• **Text block**:

---

Select-All-That-Apply versus Yes/No Forced Choice Items

Jim Lewis, PhD • Jeff Sauro, PhD

December 7, 2021

Do you have a Netflix subscription? Do you have a Hulu subscription?

Which of the following services do you have a subscription to?

Netflix
Hulu
Disney+
Peacock
HBO Max

Will you get a different percent of Netflix or Hulu selections if you ask the first form of the question compared to the second one? If you do, is it a large difference or a trivial one?

This article reviews the published literature on the possible impacts these question formats may have on responses.

Background

Core aspects of conducting UX research include finding the right participants (screening) and understanding participants’ attitudes and prior behavior. For example, you might request self-reports of prior experiences (e.g., products purchased, stores visited) or ask what product features your participants believe to be crucial (e.g., top tasks).

To accomplish this, it’s common in surveys to present grids of options in which respondents use checkboxes to indicate which options apply to the question being asked (Figure 1), commonly referred to as “Check-all-that-apply” (CATA) or “Select-all-that-apply” (SATA).

Figure 1: Example of a select-all-that-apply item grid (created with MUIQ^®).

An alternative format is the forced choice grid where respondents must explicitly select yes or no for each option presented in a grid (Figure 2).

Figure 2: Example of a forced choice yes/no item grid (created with MUIQ).

It is also possible to present forced choice items as a series of yes/no items (as shown in Figure 3), which take up more space compared to a grid because the question is repeated instead of appearing only once.

Figure 3: Example of a forced choice yes/no item series (created with MUIQ).

In 1982, Sudman and Bradburn hypothesized that requiring respondents to take an action for each option (forced choice) should result in a higher selection rate than the SATA format. They reasoned that failure to check an option in a SATA item could be due to causes other than the option not being applicable.

For example, respondents might unintentionally skip over the item or intentionally stop reviewing items before reaching the end of the list to get through the survey faster. Based on this rational analysis, they advised against using the SATA format and recommended using a forced choice grid (such as the one in Figure 2).

It seems plausible that the forced choice formats should produce more affirmative responses than selections in the SATA format, but such reasoning doesn’t provide insight regarding the magnitude of the difference or whether the forced choice format matters (grid vs. series).

Estimating these effects requires empirical investigation. Although many papers report the use of SATA (e.g., Ares et al., 2010; Parente et al., 2011), we found only a few published studies that compared SATA versus forced choice, which we review below.

Prior Literature

National Education Longitudinal Study of 1988

In 1994, Rasinski et al. (who worked on the 1982 article described above) published the first experiment that compared SATA and forced choice. They used data collected in the National Education Longitudinal Study of 1988.

---

• **Task instructions**:
Using the article on select-all-that-apply versus yes/no forced choice items, answer the following, numbering the answers to match.
1. Which five services are listed as subscription options?
2. According to the article, why does a series of yes/no items take up more space than a grid?
3. What did Sudman and Bradburn hypothesize in 1982?

• **Available data**:
---

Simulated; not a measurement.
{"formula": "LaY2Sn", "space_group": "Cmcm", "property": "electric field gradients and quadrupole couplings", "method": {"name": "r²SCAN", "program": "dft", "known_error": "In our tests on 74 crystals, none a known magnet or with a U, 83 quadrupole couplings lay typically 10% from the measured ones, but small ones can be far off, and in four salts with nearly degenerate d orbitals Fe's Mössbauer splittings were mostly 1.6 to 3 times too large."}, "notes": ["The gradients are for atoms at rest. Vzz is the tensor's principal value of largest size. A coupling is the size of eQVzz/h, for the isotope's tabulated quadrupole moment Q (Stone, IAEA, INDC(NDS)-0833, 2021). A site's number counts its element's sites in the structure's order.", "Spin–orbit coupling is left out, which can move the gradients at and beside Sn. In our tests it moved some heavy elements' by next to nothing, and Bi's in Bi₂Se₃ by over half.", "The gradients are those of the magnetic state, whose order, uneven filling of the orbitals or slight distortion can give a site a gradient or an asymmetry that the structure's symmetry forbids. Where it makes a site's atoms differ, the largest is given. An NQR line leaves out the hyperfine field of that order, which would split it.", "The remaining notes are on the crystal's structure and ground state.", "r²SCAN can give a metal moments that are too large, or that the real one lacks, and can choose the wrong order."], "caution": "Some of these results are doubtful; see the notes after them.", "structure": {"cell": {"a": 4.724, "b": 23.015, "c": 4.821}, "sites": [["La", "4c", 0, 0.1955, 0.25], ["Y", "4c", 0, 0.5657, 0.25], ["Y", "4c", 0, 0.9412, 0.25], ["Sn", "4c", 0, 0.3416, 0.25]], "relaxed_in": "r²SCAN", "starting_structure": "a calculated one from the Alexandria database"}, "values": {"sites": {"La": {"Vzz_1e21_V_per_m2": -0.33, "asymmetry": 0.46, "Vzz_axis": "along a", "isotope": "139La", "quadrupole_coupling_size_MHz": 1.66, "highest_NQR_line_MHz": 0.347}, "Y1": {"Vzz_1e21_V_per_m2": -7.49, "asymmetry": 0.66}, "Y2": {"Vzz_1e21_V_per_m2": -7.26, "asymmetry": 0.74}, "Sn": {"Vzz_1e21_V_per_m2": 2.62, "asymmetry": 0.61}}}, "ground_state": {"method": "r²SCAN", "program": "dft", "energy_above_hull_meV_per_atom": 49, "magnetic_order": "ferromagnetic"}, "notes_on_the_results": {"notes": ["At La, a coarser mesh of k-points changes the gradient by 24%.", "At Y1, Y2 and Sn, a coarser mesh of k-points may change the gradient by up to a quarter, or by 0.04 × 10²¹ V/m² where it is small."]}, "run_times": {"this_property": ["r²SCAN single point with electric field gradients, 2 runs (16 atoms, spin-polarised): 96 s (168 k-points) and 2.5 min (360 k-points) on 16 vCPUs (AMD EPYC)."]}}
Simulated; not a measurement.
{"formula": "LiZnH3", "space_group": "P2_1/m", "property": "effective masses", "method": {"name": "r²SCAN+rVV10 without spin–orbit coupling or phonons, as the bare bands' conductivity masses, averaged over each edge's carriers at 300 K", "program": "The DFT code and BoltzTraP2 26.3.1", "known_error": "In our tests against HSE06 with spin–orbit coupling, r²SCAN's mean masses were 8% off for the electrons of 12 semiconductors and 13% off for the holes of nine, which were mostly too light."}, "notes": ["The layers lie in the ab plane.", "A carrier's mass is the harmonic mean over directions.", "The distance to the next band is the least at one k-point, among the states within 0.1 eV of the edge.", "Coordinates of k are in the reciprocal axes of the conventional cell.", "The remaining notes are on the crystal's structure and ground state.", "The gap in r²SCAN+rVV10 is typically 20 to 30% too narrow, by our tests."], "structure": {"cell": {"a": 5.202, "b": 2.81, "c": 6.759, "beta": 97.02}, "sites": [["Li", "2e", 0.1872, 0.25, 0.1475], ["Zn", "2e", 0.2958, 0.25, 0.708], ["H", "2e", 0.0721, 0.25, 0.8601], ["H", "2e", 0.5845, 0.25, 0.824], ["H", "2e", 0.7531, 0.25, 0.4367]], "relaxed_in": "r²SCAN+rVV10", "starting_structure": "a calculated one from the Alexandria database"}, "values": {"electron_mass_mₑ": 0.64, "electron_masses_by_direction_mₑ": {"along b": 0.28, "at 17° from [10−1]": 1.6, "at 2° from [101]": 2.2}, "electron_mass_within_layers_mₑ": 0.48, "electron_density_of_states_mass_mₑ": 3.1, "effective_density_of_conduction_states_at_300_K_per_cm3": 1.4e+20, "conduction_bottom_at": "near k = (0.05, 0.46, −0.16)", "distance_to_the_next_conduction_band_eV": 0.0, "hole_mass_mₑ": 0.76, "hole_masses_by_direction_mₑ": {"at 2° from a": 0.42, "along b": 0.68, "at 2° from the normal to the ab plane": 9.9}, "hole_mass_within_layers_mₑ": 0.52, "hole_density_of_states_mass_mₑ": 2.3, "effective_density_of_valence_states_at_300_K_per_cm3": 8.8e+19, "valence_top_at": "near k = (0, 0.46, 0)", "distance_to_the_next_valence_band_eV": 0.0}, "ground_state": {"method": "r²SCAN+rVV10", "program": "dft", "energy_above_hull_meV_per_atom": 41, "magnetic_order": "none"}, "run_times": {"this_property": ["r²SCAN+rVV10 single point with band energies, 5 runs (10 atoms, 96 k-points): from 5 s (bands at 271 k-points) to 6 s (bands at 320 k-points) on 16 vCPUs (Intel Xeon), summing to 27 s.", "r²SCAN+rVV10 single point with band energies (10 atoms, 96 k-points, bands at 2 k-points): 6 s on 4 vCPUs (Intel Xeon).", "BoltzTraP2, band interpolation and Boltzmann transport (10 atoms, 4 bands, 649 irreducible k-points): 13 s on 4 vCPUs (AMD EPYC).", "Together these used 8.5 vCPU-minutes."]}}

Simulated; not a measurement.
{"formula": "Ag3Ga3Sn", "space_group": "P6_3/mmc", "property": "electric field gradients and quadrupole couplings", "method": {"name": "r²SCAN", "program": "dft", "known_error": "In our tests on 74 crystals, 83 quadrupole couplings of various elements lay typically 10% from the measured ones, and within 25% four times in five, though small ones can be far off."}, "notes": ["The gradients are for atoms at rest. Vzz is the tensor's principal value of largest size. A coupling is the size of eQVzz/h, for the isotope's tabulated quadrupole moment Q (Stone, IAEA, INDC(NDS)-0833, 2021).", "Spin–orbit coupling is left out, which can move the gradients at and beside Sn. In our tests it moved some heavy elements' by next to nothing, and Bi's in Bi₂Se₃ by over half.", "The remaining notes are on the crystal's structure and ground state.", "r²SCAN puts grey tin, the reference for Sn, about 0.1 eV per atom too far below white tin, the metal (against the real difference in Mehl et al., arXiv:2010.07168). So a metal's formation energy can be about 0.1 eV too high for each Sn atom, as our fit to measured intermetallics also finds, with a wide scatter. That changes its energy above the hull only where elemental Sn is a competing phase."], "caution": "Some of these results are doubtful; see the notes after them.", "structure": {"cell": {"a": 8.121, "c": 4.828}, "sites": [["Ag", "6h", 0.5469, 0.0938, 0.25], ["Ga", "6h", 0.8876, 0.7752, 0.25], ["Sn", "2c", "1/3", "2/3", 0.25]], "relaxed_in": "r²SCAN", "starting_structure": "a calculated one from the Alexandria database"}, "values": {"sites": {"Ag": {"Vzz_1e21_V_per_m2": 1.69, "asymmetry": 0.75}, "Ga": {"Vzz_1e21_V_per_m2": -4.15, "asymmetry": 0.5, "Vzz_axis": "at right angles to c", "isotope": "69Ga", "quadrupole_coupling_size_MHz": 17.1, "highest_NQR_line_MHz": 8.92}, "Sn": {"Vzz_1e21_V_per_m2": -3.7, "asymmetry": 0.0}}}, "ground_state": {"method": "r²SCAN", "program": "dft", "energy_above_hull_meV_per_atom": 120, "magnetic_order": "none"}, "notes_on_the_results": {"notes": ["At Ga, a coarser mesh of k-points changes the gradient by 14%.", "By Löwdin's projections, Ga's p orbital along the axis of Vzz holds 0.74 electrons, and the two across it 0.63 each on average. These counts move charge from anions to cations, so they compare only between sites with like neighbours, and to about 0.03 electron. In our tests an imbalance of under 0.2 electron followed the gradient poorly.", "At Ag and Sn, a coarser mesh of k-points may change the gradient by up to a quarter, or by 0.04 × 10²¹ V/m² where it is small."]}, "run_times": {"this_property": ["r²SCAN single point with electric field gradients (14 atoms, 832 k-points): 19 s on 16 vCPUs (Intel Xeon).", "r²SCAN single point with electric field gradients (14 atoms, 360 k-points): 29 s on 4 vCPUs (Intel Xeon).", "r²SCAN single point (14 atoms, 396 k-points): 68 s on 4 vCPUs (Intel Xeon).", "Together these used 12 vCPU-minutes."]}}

---

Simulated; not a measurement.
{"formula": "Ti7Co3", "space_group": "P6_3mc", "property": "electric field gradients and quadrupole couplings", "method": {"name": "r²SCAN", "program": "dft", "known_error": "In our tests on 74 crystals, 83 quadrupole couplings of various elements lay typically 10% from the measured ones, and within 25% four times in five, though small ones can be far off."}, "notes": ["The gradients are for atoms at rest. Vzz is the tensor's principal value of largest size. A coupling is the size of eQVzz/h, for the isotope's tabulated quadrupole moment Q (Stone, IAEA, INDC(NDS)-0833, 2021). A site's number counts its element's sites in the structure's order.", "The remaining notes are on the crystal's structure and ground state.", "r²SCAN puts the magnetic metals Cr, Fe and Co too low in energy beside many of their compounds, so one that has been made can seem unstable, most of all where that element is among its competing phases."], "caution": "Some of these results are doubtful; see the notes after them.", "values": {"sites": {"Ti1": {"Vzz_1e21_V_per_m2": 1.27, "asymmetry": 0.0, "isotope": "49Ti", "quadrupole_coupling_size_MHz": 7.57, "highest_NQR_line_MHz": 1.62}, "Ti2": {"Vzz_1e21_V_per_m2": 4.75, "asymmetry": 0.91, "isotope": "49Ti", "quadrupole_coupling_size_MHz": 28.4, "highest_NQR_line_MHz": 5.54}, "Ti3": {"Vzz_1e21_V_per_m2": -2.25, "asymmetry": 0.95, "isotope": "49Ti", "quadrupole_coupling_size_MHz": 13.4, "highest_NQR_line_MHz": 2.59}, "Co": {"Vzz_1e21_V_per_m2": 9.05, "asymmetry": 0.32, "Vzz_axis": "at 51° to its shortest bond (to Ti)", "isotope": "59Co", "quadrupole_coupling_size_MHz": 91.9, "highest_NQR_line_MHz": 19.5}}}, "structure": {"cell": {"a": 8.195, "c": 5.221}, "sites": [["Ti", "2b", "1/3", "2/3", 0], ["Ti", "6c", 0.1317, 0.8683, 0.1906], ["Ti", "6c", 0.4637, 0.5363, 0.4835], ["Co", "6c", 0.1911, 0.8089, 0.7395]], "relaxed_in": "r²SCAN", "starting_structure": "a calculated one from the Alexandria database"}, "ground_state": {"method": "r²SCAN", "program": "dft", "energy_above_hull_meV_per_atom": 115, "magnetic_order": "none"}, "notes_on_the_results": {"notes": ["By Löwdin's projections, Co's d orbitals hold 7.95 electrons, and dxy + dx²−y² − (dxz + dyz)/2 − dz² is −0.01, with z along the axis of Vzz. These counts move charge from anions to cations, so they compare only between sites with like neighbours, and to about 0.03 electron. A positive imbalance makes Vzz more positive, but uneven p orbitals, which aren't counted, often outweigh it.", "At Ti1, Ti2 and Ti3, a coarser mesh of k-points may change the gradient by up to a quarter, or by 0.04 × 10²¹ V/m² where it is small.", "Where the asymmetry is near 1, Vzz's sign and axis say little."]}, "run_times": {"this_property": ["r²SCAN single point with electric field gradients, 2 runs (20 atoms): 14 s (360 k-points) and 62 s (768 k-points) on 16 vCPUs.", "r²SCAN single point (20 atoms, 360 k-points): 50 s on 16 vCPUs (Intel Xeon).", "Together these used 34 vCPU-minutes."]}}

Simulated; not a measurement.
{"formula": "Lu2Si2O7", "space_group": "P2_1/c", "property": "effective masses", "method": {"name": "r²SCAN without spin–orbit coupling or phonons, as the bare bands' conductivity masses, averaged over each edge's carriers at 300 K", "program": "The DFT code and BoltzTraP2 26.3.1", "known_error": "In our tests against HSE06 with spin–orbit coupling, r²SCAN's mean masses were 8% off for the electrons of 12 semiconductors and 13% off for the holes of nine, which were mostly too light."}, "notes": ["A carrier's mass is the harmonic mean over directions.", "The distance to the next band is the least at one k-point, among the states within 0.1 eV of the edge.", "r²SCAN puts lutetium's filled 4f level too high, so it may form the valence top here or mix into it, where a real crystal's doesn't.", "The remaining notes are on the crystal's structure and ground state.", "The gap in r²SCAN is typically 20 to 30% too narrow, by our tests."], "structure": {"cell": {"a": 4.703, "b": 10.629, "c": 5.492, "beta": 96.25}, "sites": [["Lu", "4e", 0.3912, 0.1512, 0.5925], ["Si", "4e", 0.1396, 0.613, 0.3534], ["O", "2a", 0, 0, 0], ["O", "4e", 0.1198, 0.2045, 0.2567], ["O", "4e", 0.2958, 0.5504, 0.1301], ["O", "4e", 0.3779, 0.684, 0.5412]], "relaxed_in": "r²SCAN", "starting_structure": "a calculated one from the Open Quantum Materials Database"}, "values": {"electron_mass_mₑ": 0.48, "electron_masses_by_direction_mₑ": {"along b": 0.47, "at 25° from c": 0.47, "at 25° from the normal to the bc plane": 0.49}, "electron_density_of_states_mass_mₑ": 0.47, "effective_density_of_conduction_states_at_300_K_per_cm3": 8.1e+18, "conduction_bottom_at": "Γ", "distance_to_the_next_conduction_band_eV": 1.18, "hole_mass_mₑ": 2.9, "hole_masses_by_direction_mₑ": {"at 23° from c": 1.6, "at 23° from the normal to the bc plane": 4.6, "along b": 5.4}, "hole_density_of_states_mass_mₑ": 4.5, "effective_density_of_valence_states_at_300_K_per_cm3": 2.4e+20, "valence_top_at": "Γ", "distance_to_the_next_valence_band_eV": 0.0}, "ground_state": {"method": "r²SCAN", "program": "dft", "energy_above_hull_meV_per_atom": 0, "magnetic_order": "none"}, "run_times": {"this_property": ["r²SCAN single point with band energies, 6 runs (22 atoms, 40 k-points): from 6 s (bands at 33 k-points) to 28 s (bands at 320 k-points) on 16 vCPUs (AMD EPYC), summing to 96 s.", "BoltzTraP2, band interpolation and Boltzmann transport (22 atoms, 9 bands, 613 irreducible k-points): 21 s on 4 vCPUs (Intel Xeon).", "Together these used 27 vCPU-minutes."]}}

---

• **Solved problem**:
1. Netflix, Hulu, Disney+, Peacock and HBO Max.
2. The question is repeated instead of appearing only once.
3. Requiring respondents to take an action for each option (forced choice) should result in a higher selection rate than the SATA format.